“Portraits of ephemeral happiness (1928-1939”


Pere Palahí Bach-Esteve (Girona, 1907 – Sant Cugat del Vallès, 1994)

In line with the work of recovering, protecting and disseminating the local and regional photographic heritage, this edition of the Xavier Miserachs Photography Biennial presents the work of an excellent amateur image creator who experienced the passage of glass plates to sensitive films first-hand, from old and heavy wooden cameras to his trusty, ever-present Leica reel camera.

A banker by profession, working as the director of the Banco de Cataluña branch in Palafrugell and as a representative of the Spanish Central Bank for many years, Pere Palahí was also an amateur photographer among other hobbies: he was also a renowned chess player. He took advantage of his free time during his accounting tasks to photograph landscapes, situations, and characters in their surroundings. His first images date back to the 1920s, from which time he tirelessly took portraits.

These youthful images (1928-1936), taken just before the Spanish Civil War, make up the bulk of this exhibition. The exhibit’s title refers to the mixture of ingeniousness and happiness radiated by the gazes of the people in the portraits as well as the photographer himself. Youth, the beginnings of the widespread reach of the art of photography, the interwar period of the 1920s and the start of the 1930s, the new freedom of the republican Catalonia, along with nature in the Empordà as a space of leisure and enjoyment come together to reflect on the sensation of a period of happiness that remains etched and suspended in time thanks to the magic of photography, despite the fact that history would unfortunately turn the whole world upside down within a short period of time.

Here, then, are the portraits of an ephemeral happiness: youth, beauty, pleasure, and more. We have the image and, with it, the timeless memory that forms part of our legacy, of everything that we have experienced and shared.

In this unpublished selection, chosen from among the more than 4,000 negatives and photographic plates that are kept in the Palafrugell Municipal Archive, we can see the entire human and social fabric of the time. Landscapes, bathers, hikers, family members, and fellow citizens appear naturally in his photographs, without artifice, and become a valuable document of a time and country that endures through the photographer’s gaze before our very eyes.

Our very special thanks to Joan Palahí London and Lluís Maimí Casanovas for the care and preservation of this valuable photographic legacy. A special thanks to Carles Palahí Bertran for his invaluable help in documenting the images.

Commissar: Enric Bruguera

Production: Biennal de Fotografia Xavier Miserachs

Printing: EGM

Archive: Arxiu Municipal de Palafrugell

On 6 February 1939, at around 3 in the afternoon, we heard gunshots and cannons around Palafrugell and then we heard some very powerful loudspeakers that announced: ‘Catalans, the National Army has arrived and put an end to the Red Terror.’ Next, we went to the highest point on the Puig Calent to witness the event. The whole neighbourhood was there, and one man named Narcís Ferrer, a local, told us: ‘You who are young, always remember this day; never forget it.’

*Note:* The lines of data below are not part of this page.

First-principles data

## P21/c Hf₀.₅Zr₀.₅O₂ with 3.12% of the cations replaced by Sr, charge-balanced by O vacancies at 1.56% site concentration, polar-phase (001) in-plane lattice, ε_∥ = -1%, this phase in its lowest-energy epitaxial orientation, single quasirandom Zr₁₆Hf₁₅SrO₆₃ supercell
r2SCAN results
remark: not checked against measurements
average clamped static dielectric constant: 18.5
ε_⊥ at constant strain (long axis ∥ film normal, twofold axis in the film plane): 15.9
average high-frequency dielectric constant ε_∞: 4.68
smallest principal component of the clamped static dielectric tensor: 15.5
intermediate principal static dielectric constant at constant strain: 19.9
largest eigenvalue of the static dielectric tensor at fixed strain: 20.2

## two-atom system of uncharged Mn and Co in free space, lowest-energy state found, separate α and β spatial orbitals
scalar-relativistic ωB97M-V results
remark: unlike r2SCAN's
net number of unpaired electrons at 0.25 Å: 2

## gas-phase dissociative electron attachment e⁻ + Htriaz → (CH3)2CHNN⁻ (as loosely held pieces) + NHiPr, parent molecule: 1,3-diisopropyltriazene
r2SCAN-D4//ωB97X-D3(BJ) results
remark: not checked against measurements
E_th (thermochemical, 0 K): 1.23 eV

## 0.463 at.% Bi-substituted Si (Fd-3m, impurity density 2.3×10²⁰ cm⁻³), periodically doped with neutral impurities, r2SCAN cell parameters from before doping, excluding SOC
r2SCAN results
remark: not checked against measurements
number of conduction-band electrons per donor: 1

## reaction S(NH₂)₂(g) + e⁻ → H₂NS⁺(g) + NH₂(g) + 2e⁻
r2SCAN-D4//ωB97X-D3(BJ) results
remark: not checked against measurements
E_th (thermochemical, 0 K): 11.25 eV

## the reaction cyclo[CH(O)CHCHCHCHCH]* → C6H6* + O* on Ru(0001)
rev-vdW-DF2 results
remark: not checked against measurements
reaction energy relative to isolated adsorbed species, without coadsorbate interactions: -1.35 eV

## an isolated pair of neutral As and Rb atoms, lowest electronic state found
scalar-relativistic r2SCAN results
highest occupied molecular orbital energy at a separation of 2.2 Å: -3.66 eV
highest occupied molecular orbital energy at a separation of 2.4 Å: -3.23 eV
highest occupied molecular orbital energy at a separation of 2.6 Å: -3.01 eV
highest occupied molecular orbital energy at a separation of 2.8 Å: -2.82 eV

## wurtzite AlN with 33.3% Y on the cation sublattice, (0001) film, -1% biaxial strain, one Al₃₂Y₁₆N₄₈ SQS
PBEsol results
remark: not checked against measurements
longitudinal sound velocity v_33^D: 7.84 km s⁻¹

## amorphous InGaZnO_x (In/Ga/Zn molar ratio 3/1/1), O atom (bonded to 1 Ga and 2 Zn; 2.71 Å from the defect) at an O vacancy holding two H (charge 0; as two H on metals; the missing O was bonded to 1 In and 3 Zn; nearest metals Zn at 1.9 Å, Zn at 2.1 Å, In at 2.1 Å, Zn at 2.8 Å and Zn at 3.3 Å)
r2SCAN results
remark: such values missed their lab check; a learned potential made the glass; the sign means little, as η is near 1
¹⁷O quadrupolar coupling constant C_Q: 4.29 MHz
asymmetry parameter of the nuclear quadrupole interaction: 0.98

## Al₅Mo (R3̄c)
RPBE + defect scattering theory results
remark: not checked against measurements
dilute-limit residual resistivity increase per at.% of excess Al, off-stoichiometry accommodated by Al antisites on the Mo sublattice: 68.7 micro-ohm cm

## thermal ALD cycle for Al₃Ti on the Al-terminated (110) face of Al₃Ti with Ti(CH₃)Cl₃ in the first half-cycle and AlH₃(N(CH₃)₃) in the second, doses: 10 Pa for 2 s then 100 Pa for 10 s, with 5 s purges
a mean-field microkinetic model on r2SCAN+rVV10//rev-vdW-DF2 (worse than guessing on published processes) results
remark: this model missed its lab check; the model has no sink for the precursor's carbon, so any that stays limits growth; some by-products' volatility is assumed; saturation is unsure, as dense layers rebuild the surface; the cycles deposit an excess of the co-reactant's metal, off the film's composition, with solid AlN favoured; the amount may depend on the film's assumed reach; the co-reactant alone keeps depositing its own metal
net growth per cycle of aluminum at a deposition temperature of 300 °C: 1.1e+07 atoms/nm²
net growth per cycle of titanium at a deposition temperature of 300 °C: 5.5 atoms/nm²
net growth per cycle of aluminum at a deposition temperature of 400 °C: 870000 atoms/nm²
net growth per cycle of titanium at a deposition temperature of 400 °C: 7.7 atoms/nm²

## beta-silicon nitride, N_Si, charge -1, C1 symmetry, local vibrational mode: the 2nd highest of 2 found about its light atoms, mostly of atoms other than the defect's N, in a phonon gap
r2SCAN results
remark: its lab check passed, but had no case like this; the defect has a further local mode, which wasn't calculated
harmonic frequency ω: 801 cm⁻¹
harmonic wavenumber after ¹⁴N → ¹⁵N isotopic substitution at the defect N atom: 799 cm⁻¹
harmonic vibrational wavenumber after ¹⁴N → ¹⁵N isotopic substitution of one N atom 1.37 Å from the defect's N: 789 cm⁻¹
DFT results

ordered Sb₂Se₁.₅Te₁.₅ (C2/m) by MACE-MPA-0 (machine-learned potential) => Hill shear modulus 9.96 GPa, E_VRH 24.45 GPa
ScInGe2O7 (C2) by MACE-MPA-0 (machine-learned potential) => Hill shear modulus 50.06 GPa, E_VRH 133.6 GPa, highest Γ-point phonon frequency of the simulation cell 901.3 1/cm
Sn2Ge2TeSe3 (Cm) by PET-OMat-S (machine-learned potential) => Hill shear modulus 14.46 GPa, E_VRH 37.31 GPa, highest Γ-point phonon frequency of the simulation cell 175.0 1/cm, mixing enthalpy with respect to Pm SnGeTe₂ and Pm SnGeSe₂ -2.984 meV atom⁻¹, Hill-averaged Poisson ratio 0.290, longitudinal sound speed in the polycrystalline material 2.969 km s⁻¹
Ag3CuI4 (P-43m) by PET-MAD-S 1.6 (machine-learned potential) => Hill shear modulus 6.41 GPa, E_VRH 18.01 GPa, elastic stiffness c11 35.94 GPa, elastic stiffness c12 28.99 GPa, elastic stiffness c44 9.66 GPa, highest Γ-point phonon frequency of the simulation cell 133.5 1/cm
Al₂B₂N₃P (Cm) by PET-MAD-S 1.6 (machine-learned potential) => Hill shear modulus 65.98 GPa, E_VRH 173.0 GPa, Hill-averaged Poisson ratio 0.311, longitudinal sound speed in the polycrystalline material 9.312 km s⁻¹, aggregate shear-wave velocity VS 4.877 km s⁻¹, ΘD (elastic) 727.7 K
Ga3Al4P2As5 (Cm) by PBEsol => Hill shear modulus 42.99 GPa, E_VRH 108.3 GPa, Hill-averaged Poisson ratio 0.260, Vickers hardness predicted by an empirical model 6.492 GPa
ordered Si₀.₈₇₅Ge₀.₁₂₅ (P-43m) by GFN1-xTB (tight binding) => Hill shear modulus 44.88 GPa, E_VRH 113.9 GPa, mixing energy relative to Si and Ge in the Fd-3m structure -53.80 meV atom⁻¹, Hill-averaged Poisson ratio 0.269, Vickers hardness predicted by an empirical model 6.777 GPa, longitudinal sound speed in the polycrystalline material 7.522 km s⁻¹
InGa4Al3Sb4As4 (Pm) by PET-OMat-S (machine-learned potential) => Hill shear modulus 30.42 GPa, E_VRH 76.06 GPa, highest Γ-point phonon frequency of the simulation cell 325.9 1/cm, mixing enthalpy with respect to Pm InGa₄Al₃As₈ and Pm InGa₄Al₃Sb₈ 25.59 meV atom⁻¹
PbGe₅ (C2/m) by PET-OMat-S (machine-learned potential) => Hill shear modulus 26.43 GPa, E_VRH 66.64 GPa
Mg₆CdHgF₁₆ (C2/m) by SevenNet-l3i5 (machine-learned potential) => Hill shear modulus 35.35 GPa, E_VRH 92.45 GPa, highest Γ-point phonon frequency of the simulation cell 516.5 1/cm, mixing enthalpy with respect to P2/m Mg₃CdF₈ and P2/m Mg₃HgF₈ 0.511 meV atom⁻¹, Hill-averaged Poisson ratio 0.308, longitudinal sound speed in the polycrystalline material 5.513 km s⁻¹
Sr3CaAl6O13 (R3m) by rigid-ion Morse (force field) => Hill shear modulus 22.42 GPa, E_VRH 61.48 GPa, highest Γ-point phonon frequency of the simulation cell 853.5 1/cm, mixing enthalpy with respect to I-43m Ca₄Al₆O₁₃ and I-43m Sr₄Al₆O₁₃ 2.227 meV atom⁻¹
zinc-blende Si₀.₅Ge₀.₅ (F-43m) by PBEsol => Hill shear modulus 56.30 GPa, E_VRH 137.3 GPa, Hill-averaged Poisson ratio 0.219, longitudinal sound speed in the polycrystalline material 6.340 km s⁻¹, aggregate shear-wave velocity VS 3.801 km s⁻¹, ΘD (elastic) 450.5 K
ordered Na₀.₅Li₀.₅S (C2/m) by PET-OMat-S (machine-learned potential) => Hill shear modulus 16.35 GPa, E_VRH 40.50 GPa, Hill-averaged Poisson ratio 0.239, longitudinal sound speed in the polycrystalline material 4.844 km s⁻¹, aggregate shear-wave velocity VS 2.838 km s⁻¹, ΘD (elastic) 349.6 K
MnFe₂Ni₂ (I4mm) by MACE-MPA-0 (machine-learned potential) => Hill shear modulus 74.18 GPa, E_VRH 186.8 GPa, elastic stiffness c11 277.8 GPa, elastic stiffness c12 34.37 GPa, elastic stiffness c13 88.06 GPa, elastic stiffness c33 190.4 GPa
ThP₂ (Pnma) by PET-OMat-S (machine-learned potential) => Hill shear modulus 62.24 GPa, E_VRH 154.1 GPa, Hill-averaged Poisson ratio 0.238, longitudinal sound speed in the polycrystalline material 4.915 km s⁻¹, aggregate shear-wave velocity VS 2.882 km s⁻¹, ΘD (elastic) 340.9 K
Sc₂GeSiO₇ (Cm) by SevenNet-l3i5 (machine-learned potential) => Hill shear modulus 59.59 GPa, E_VRH 157.5 GPa, Hill-averaged Poisson ratio 0.322, longitudinal sound speed in the polycrystalline material 7.819 km s⁻¹, aggregate shear-wave velocity VS 4.010 km s⁻¹, ΘD (elastic) 578.8 K
Pd4Te3SeS4 (P1) by PET-OMAD-S+D3(BJ) (machine-learned potential) (remark: doubtful: it relaxed to a cell whose proportions differ from the given one's by over 8%) => Hill shear modulus 23.40 GPa, E_VRH 61.89 GPa, highest Γ-point phonon frequency of the simulation cell 373.8 1/cm, Hill-averaged Poisson ratio 0.322, longitudinal sound speed in the polycrystalline material 3.608 km s⁻¹, aggregate shear-wave velocity VS 1.848 km s⁻¹
ZrSiC₂ (R3m) by SevenNet-l3i5 (machine-learned potential) => Hill shear modulus 50.90 GPa, E_VRH 137.3 GPa, elastic stiffness c11 259.9 GPa, elastic stiffness c12 109.2 GPa, elastic stiffness c13 87.50 GPa, elastic stiffness c33 268.9 GPa
Nb₂Mo₃ (C2/m) by MACE-MPA-0 (machine-learned potential) => Hill shear modulus 84.06 GPa, E_VRH 228.4 GPa, Hill-averaged Poisson ratio 0.358, longitudinal sound speed in the polycrystalline material 6.338 km s⁻¹, aggregate shear-wave velocity VS 2.977 km s⁻¹, ΘD (elastic) 391.2 K; vs experiment: Nb0.4Mo0.6 (alloy, bcc, Im-3m): Debye temperature 429 K (calorimetric)
ordered InAs₀.₂Sb₀.₈ (I-4m2) by PET-MAD-S 1.6 (machine-learned potential) => Hill shear modulus 22.21 GPa, E_VRH 57.36 GPa, elastic stiffness c11 80.83 GPa, elastic stiffness c12 20.52 GPa, elastic stiffness c13 36.35 GPa, elastic stiffness c33 64.49 GPa
Co2CrFe3O8 (R-3m) by SevenNet-0 (machine-learned potential) (remark: not the ground state) => Hill shear modulus 47.15 GPa, E_VRH 125.7 GPa, highest Γ-point phonon frequency of the simulation cell 626.7 1/cm, mixing enthalpy with respect to Fd-3m CoFe₂O₄ and Fd-3m CoCr₂O₄ 6.898 meV atom⁻¹, Hill-averaged Poisson ratio 0.333, longitudinal sound speed in the polycrystalline material 6.160 km s⁻¹
Ta₂NbSi₆ (C222) by PET-OMat-S (machine-learned potential) => Hill shear modulus 129.0 GPa, E_VRH 311.9 GPa, highest Γ-point phonon frequency of the simulation cell 395.0 1/cm, mixing enthalpy with respect to P6222 TaSi₂ and P6222 NbSi₂ -2.955 meV atom⁻¹
Mn2CoIrSi2 (Pmc21) by PET-OMat-S (machine-learned potential) => Hill shear modulus 73.14 GPa, E_VRH 189.4 GPa, highest Γ-point phonon frequency of the simulation cell 422.1 1/cm, mixing enthalpy with respect to Pnma MnCoSi and Pnma MnIrSi 11.23 meV atom⁻¹, Hill-averaged Poisson ratio 0.295, longitudinal sound speed in the polycrystalline material 5.314 km s⁻¹
In₃Al₂As₂Sb₃ (R3m) by PET-MAD-S 1.6 (machine-learned potential) => Hill shear modulus 24.74 GPa, E_VRH 63.81 GPa, elastic stiffness c11 85.75 GPa, elastic stiffness c12 33.13 GPa, elastic stiffness c13 29.16 GPa, elastic stiffness c33 100.5 GPa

The town filled with soldiers, officers, Phalangists, trucks, cars, and motorcycles loaded with war material, accompanied by flags and banners. A macabre show that covered the road from Palafrugell to L’Arrabassada.”

Conrad Curanta’s Eyewitness Statement

The last photographs that Palahí made on photographic plates (photographic material was scarce during the war) were some of the very few existing images of the first months of the Francoist occupation in Palafrugell. Specifically, funerals were held on 17 June 1939, followed by a large parade through the streets of the town, in memory of fellow citizens killed by ‘the Red-separatist hordes.’